Frank Kolb Talanta XLVI-XLVII (2014-2015): 27-50
Abstract
The assumption that a Trojan War took place in the so-called Troas at the Dardanelles depends on the belief that there once existed a population called Troes in this region, as the Ilias maintains. However, the Troes in the Ilias do not carry Anatolian, but only Greek and Thracian or Illyrian names; there is no Trojan identity. Furthermore, in ancient literature the existence of a people called Troes is not mentioned outside the legend of the Trojan War. Ancient geographers, too, knew about a region called Troïe/Troas only from the Ilias and were uncertain about how to define it.
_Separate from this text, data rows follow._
Calculated properties

Formula; Space group; Case; experiment; Theory; Remark; Result
La2FeCoSi2; P-4m2; -2.25% biaxial strain in the (001) plane, other dimensions held; -; LDA; doubtful: the average over energy may be far from the value at the Fermi level itself, and can even change the other way; density of states N(E) averaged over approximately EF ± 0.2 eV 0.450 states/eV per atom
TiC; P63/mmc; -; -; GGA-PBEsol; -; density of states N(E) averaged over approximately EF ± 0.2 eV 0.123 states/eV per atom
Zr2Hf3CN4; Immm, no. 71; (001) plane strained biaxially by +3.6%; -; vdW-DF-C09; -; density of states N(E) averaged over approximately EF ± 0.2 eV 0.285 states/eV per atom
Ni2PdCoGe4; Pm, no. 6; (001) plane strained biaxially by -3.6%; -; GGA-PBE; -; density of states N(E) averaged over approximately EF ± 0.2 eV 0.341 states/eV per atom
WVSe4; P-6m2, no. 187; -; -; PBE+D3(BJ); -; "density of states N(E) averaged over approximately EF ± 0.2 eV 0.257 states/eV per atom; DOS spin polarization near EF -29.60 %; maximum local spin moment 0.837 Bohr magnetons"
PbV3; P6_3/mmc, no. 194; -; -; rSCAN; -; density of states N(E) averaged over approximately EF ± 0.2 eV 1.172 states/eV per atom
NbCuCoAg; Pmmm; -; -; rev-vdW-DF2; -; "density of states N(E) averaged over approximately EF ± 0.2 eV 0.868 states/eV per atom; ⟨vF⟩ 3.496 10⁵ m/s"
AlNb6Sb; Pm-3, no. 200; keeping the Nb6AlAs lattice; -; LDA; -; density of states N(E) averaged over approximately EF ± 0.2 eV 1.233 states/eV per atom
VHf2; P-3m1, no. 164; (0001) plane strained biaxially by -2%; -; PW91; -; density of states N(E) averaged over approximately EF ± 0.2 eV 1.061 states/eV per atom
MoNbN2; Pmm2, no. 25; (001) plane strained biaxially by -2.4%; -; GGA-PBEsol; -; "density of states N(E) averaged over approximately EF ± 0.2 eV 0.364 states/eV per atom; strain energy 31.59 meV atom⁻¹; half-trace of the in-plane stress tensor (compression negative) -20.80 GPa"
TiPtTe4; P2/m; -; -; LDA; -; "density of states N(E) averaged over approximately EF ± 0.2 eV 0.609 states/eV per atom; maximum local spin moment 0.000 Bohr magnetons"
CoCuRu; Imm2, no. 44; -; -; GGA-PBE; -; "density of states N(E) averaged over approximately EF ± 0.2 eV 1.247 states/eV per atom; ⟨vF⟩ 2.327 10⁵ m/s; DOS spin polarization near EF 13.77 %; maximum local spin moment 1.027 Bohr magnetons"
LaMnSi2; Cmcm; +3.6% biaxial strain in the (100) plane, other dimensions held; unstrained LaMnSi2 (TbFeSi2 type, Cmcm): ordered moment 2.07 μB (for Mn, neutron diffraction); GGA-PBE; -; "density of states N(E) averaged over approximately EF ± 0.2 eV 0.448 states/eV per atom; DOS spin polarization near EF -12.12 %; maximum local spin moment 2.057 Bohr magnetons; half-trace of the in-plane stress tensor (compression negative) 7.127 GPa"
Mg2AsTe2; P6_3/mmc, no. 194; -; -; optB88-vdW; doubtful; density of states N(E) averaged over approximately EF ± 0.2 eV 0.712 states/eV per atom
Sn3Sb; Pm, no. 6; keeping the Bi3Sb lattice; -; LDA; -; density of states N(E) averaged over approximately EF ± 0.2 eV 0.654 states/eV per atom
Co3RuGeSi3; R3, no. 146; (0001) plane strained biaxially by -1.5%; -; GGA-PBEsol; -; "density of states N(E) averaged over approximately EF ± 0.2 eV 0.593 states/eV per atom; DOS spin polarization near EF -30.94 %; maximum local spin moment 0.275 Bohr magnetons"
Ti2SSe3; -; sheet, +0.75% uniaxial strain in its plane, at right angles to a shortest lattice vector; -; GGA-PBE; doubtful; density of states N(E) averaged over approximately EF ± 0.2 eV 0.236 states/eV per atom
ZrAlN2; R-3m, no. 166; keeping the AlMoN2 lattice; -; GGA-PBE; -; "density of states N(E) averaged over approximately EF ± 0.2 eV 0.235 states/eV per atom; ⟨vF⟩ 7.135 10⁵ m/s"
CuTi; P-6m2, no. 187; -; -; RPBE; -; "density of states N(E) averaged over approximately EF ± 0.2 eV 1.246 states/eV per atom; ⟨vF⟩ 2.618 10⁵ m/s"
SnCu3; P-6m2, no. 187; keeping the Au3Sn lattice; -; LDA; -; "density of states N(E) averaged over approximately EF ± 0.2 eV 0.369 states/eV per atom; ⟨vF⟩ 9.566 10⁵ m/s"
ordered Ba0.5Sr0.5RuO3; Amm2, no. 38; -; -; GGA-PBE; -; density of states N(E) averaged over approximately EF ± 0.2 eV 0.636 states/eV per atom
WMoN2; Pmm2; -; -; LAK; -; "density of states N(E) averaged over approximately EF ± 0.2 eV 0.514 states/eV per atom; ⟨vF⟩ 5.539 10⁵ m/s"
NiCo2Ir; P4/mmm, no. 123; external pressure of 4 GPa; -; GGA-PBEsol; -; "density of states N(E) averaged over approximately EF ± 0.2 eV 1.472 states/eV per atom; ⟨vF⟩ 2.624 10⁵ m/s; DOS spin polarization near EF -35.70 %; maximum local spin moment 1.627 Bohr magnetons"
Sc3TiN4; Pm-3m; -; -; RPBE; -; density of states N(E) averaged over approximately EF ± 0.2 eV 0.170 states/eV per atom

Besides the Troes, the Ilias locates several other populations in the Troïe, among them Dardanoi, Pelasgoi and Leleges. According to other Greek authors, however, Pelasgoi and Leleges lived in Greece. Of all peoples mentioned in the Ilias, only the partly Illyrian, partly Thracian Dardanoi can be proved to have inhabited the Troas. They left their traces not only in the name of the Dardanelles and the polis Dardanos, but also in other geographical, topographical and personal names of the region – and in the Trojan myth. In the Ilias, Troes and Dardanoi is a standard formula to denote the nation of Priamos’ kingdom. The Dardanoi even mark the beginnings of this nation; Dardanos is the forefather, the ancestor of the Troes and of their royal house whose members are called Dardanidai. Aineias is the leader of the Dardanoi-troops. A Balkanic population must have immigrated to Northwest Asia Minor around 1200 at the latest, as is demonstrated by Balkanic pottery from hill Hisarlik. But Dardanoi/Dardanija are attested already in Egyptian documents towards the end of the 14th century and, along with troops from other Anatolian regions, as a contingent in the Hittite army in the battle of Qadesh in 1274. Already in those times they must have lived at the Dardanelles. This means that in the Late Bronze Age the region of the Troas was probably called Dardanija and certainly not Wilusa, which was clearly situated in Southwest Asia Minor.
It is notable that, in contrast to the fictitious Trojans, the Dardanoi who according to the Trojan legend were equally involved in the Trojan disaster, did not disappear from the region, but continued to live there into the Iron Age and met with the Aeolian Greeks who immigrated into the region, probably from the 11th century on. These immigrants carried the tale of a war between Achill’s Achaeans against other tribes of Central and Northern Greece, like the Pelasgians, Leleges, Dryopes, and the Troes with their leader Hektor, to the Dardanelles and fixed it at the Bronze Age walls on hill Hisarlik. They integrated the Dardanoi into this story. The poet of the Ilias continued this melting of traditions into the Trojan legend, e.g. by transferring to the Dardanelles conflicts between Cretan heroes/towns, those between the Lycians and the Rhodians and the bravery of Lycian condottieri with their troops in battles fought in Western Asia Minor. Troes never existed at the Dardanelles. They were annihilated by Achill’s Achaeans in a war in Central Greece and disappeared from history like other Greek tribes of the Early Iron Age. That war was transferred to the Dardanelles in a similar way as the Nibelungen Saga transferred the battle between the Burgundians and the Huns from the Rhine to the Middle Danube.